We need to add our amplitude detector to give us a normalised signal as well as amplitude of the cantilever;

machine.AddCircuit(type="Machine",name='amp', fcut=500, assembly=aAMPD, 
    pushed=True)

We need to know just how much we must excite the cantilever so we can do this using a PI circuit;

machine.AddCircuit(type='PI', name='agc', Kp=2.1, Ki=0.1, set=Az, pushed=True)

It often safe practice to limit the agc signal so it doesn't get to high or negative so to do this we will implement a limiter circuit.

machine.AddCircuit(type="limiter",name='agclim', min=0,max=10, pushed=True)

The most important part of an AFM set up is the PLL (Phase lock loop) as this is the device that actually gives us the change in frequency. Again we have a PLL composite circuit all set up already so simply follow the parameters given below;

machine.AddCircuit(type="Machine",name='pll', assembly=dPFD, gain=1000.0, fcut=500, KI=3,KP=0.5, f0=f0  , pushed=True)

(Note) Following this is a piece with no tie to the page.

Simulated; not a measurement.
{"formula": "Ce2BrCl5", "space_group": "Pm", "property": "Bader charges", "method": {"name": "r²SCAN+U (U = 1 eV on Ce), with Bader's analysis of the density", "program": "our DFT code", "known_error": "In our tests on over 100 crystals, our DFT code's and VASP's mean charges of an element differed by 0.01 e in the median, and by about 0.3 e at most, in perchlorates, where our DFT code's match a calculation with all the electrons."}, "notes": ["A Bader charge is not an oxidation state: in a salt it's usually smaller, and in an alloy it also counts how the atoms share the space.", "Our own script averages the atoms' charges, and gives any maximum of the density on a bond between two like atoms of a non-metal or metalloid to those atoms.", "The remaining notes are on the crystal's structure and ground state.", "In our tests on UO₂, CeO₂ and CeF₃, the gap in r²SCAN+U was about 1 to 3 eV too narrow (against the measured gaps in Chen and Kaltsoyannis, J. Phys. Chem. C 126, 11426, 2022; Lukens et al., Chemical Science, 2023; and Itoh et al., Journal of Luminescence, 2009).", "r²SCAN+U can choose the wrong magnetic order, or give one to a crystal that really has none."], "caution": "The crystal's structure or ground state is in some doubt; see the notes after the results.", "values": {"mean_charges_e": {"Ce": 2.11, "Br": -0.65, "Cl": -0.71}, "mean_basin_volumes_Å3": {"Ce": 19.2, "Br": 32.9, "Cl": 27.6}}, "structure": {"cell": {"a": 7.495, "b": 4.329, "c": 7.634, "beta": 118.55}, "sites": [["Ce", "1a", 0, 0, 0], ["Ce", "1b", 0.3369, 0.5, 0.6682], ["Br", "1a", 0.39, 0, 0.4133], ["Cl", "1a", 0.0626, 0, 0.6364], ["Cl", "1a", 0.5788, 0, 0.9392], ["Cl", "1b", 0.2718, 0.5, 0.0178], ["Cl", "1b", 0.7642, 0.5, 0.7361], ["Cl", "1b", 0.9762, 0.5, 0.2485]], "relaxed_in": "r²SCAN+U (U = 1 eV on Ce)", "starting_structure": "a calculated one from the Open Quantum Materials Database"}, "ground_state": {"method": "r²SCAN+U", "program": "our DFT code", "energy_above_hull_meV_per_atom": 4, "magnetic_order": "ferromagnetic", "kind_of_order_is_decided_in_this_method": false}, "notes_on_the_results": {"notes": ["The basins leave out 4% of the cell, where the density is under 0.001 electrons per bohr³.", "The remaining notes are on the crystal's structure and ground state.", "The magnetic order is undecided, since the lowest states are too close to rank with confidence.", "The gap depends on the order: in r²SCAN+U and on the same k-points, another state, with opposed spins and no net moment, has a gap that is 0.06 eV wider."]}, "run_times": {"this_property": ["Our DFT code, r²SCAN+U single point with Bader charges (8 atoms, 210 k-points, spin-polarised): 56 s on 16 vCPUs (AMD EPYC)."]}}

We need the excitation signal to be off phase by pi/2. Since we are using a digital pll we find that the signal and the reference will be 0 when they are both exactly in phase (unlike the analogue pll where the signal and reference are out of phase by pi/2) so in order for us to excite the cantilever with a phase of pi/2 we must simply invert the sin channel of the pll to give us a peak at the correct phase.

machine.AddCircuit(type='opMul',name='pllinv',in2=-1, pushed=True)

in order for us to excite the cantilever we must multiply the output of the PLL with the output of the PI circuit to ensure we get an appropriate excitation circuit, hence we must add a multiplication circuit;

machine.AddCircuit(type='opMul',name='exc', pushed=True)

We need to have some force for the cantilever to feel, the VDWtorn circuit will be used which is simply an equation that you can fit to a force curve but for all intensive purposes all it is, is a circuit that has an input of distance from surface and gives a force out as a result.

machine.AddCircuit(type='VDWtorn', name='Dimer',A1=-0.0166279, A2=0.22753,A3=-1819.29, A4=27055.6, A5=-106878., A6=31.8093, tipoffset=0, pushed=True)

since we are only intrested in dimension lets connect the scanner z channel to the cantilevers holder;

machine.Connect("scan.z" , "canti.holderz")

Lets connect the positon of the cantilever tip to the force circuit

machine.Connect("canti.zabs" , "Dimer.ztip")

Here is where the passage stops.